Strong singing, inventive set boost ‘Italian Girl in Algiers’

OPERA REVIEW

July 29, 2011|By Matthew Guerrieri, Globe Correspondent
(Page 2 of 2)

Soprano Sara Jakubiak unleashed fine, high-gloss brightness as Elvira, Mustapha’s long-suffering wife. David Kravitz resourcefully wrung a fair bit of character out of Taddeo’s nervous perplexity while lavishing a deep, ringing baritone on his lines. David Lara and Julia Mintzer made accomplished impressions in supporting roles; a quartet of henchmen (Sean Lair, Michael Kuhn, Stephen Humeston, and Joshua Taylor) were subtly funny. Leading an 18-player, chamber-scaled pit, conductor Susan Davenny Wyner overcame some first-act coordination slips and settled into a solid performance, slightly heavy-edged, but with a sense for moments of lingering, teasing rubato.

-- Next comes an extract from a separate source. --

Computed values

gaseous CH2=CHCN, name: acrylonitrile by ωB97X-D3(BJ) -> Hirshfeld charge on the CH2 group 0.10 e, Hirshfeld charge on the CH group 0.05 e, Hirshfeld charge on the C atom that bears no H 0.08 e, Hirshfeld charge on the N atom -0.23 e
gaseous C2H5⁺, singlet, cation of: ethyl radical by ωB97X-D3(BJ) -> Hirshfeld charge on the CH2 group 0.40 e, Hirshfeld charge on the CH3 group 0.60 e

The end of the first act features that Rossini specialty, an intricate, frozen-time chorus, perusing the company’s sheer stupefaction at the plot’s complications, and for once the production soared into joyous nonsense so transcendent that, paradoxically, the characters and the dramatic stakes briefly took on unsuspected depth. That rarified giddiness was otherwise absent; to paraphrase Niels Bohr on quantum theory, this “L’Italiana’’ was crazy, but not nearly crazy enough to be true.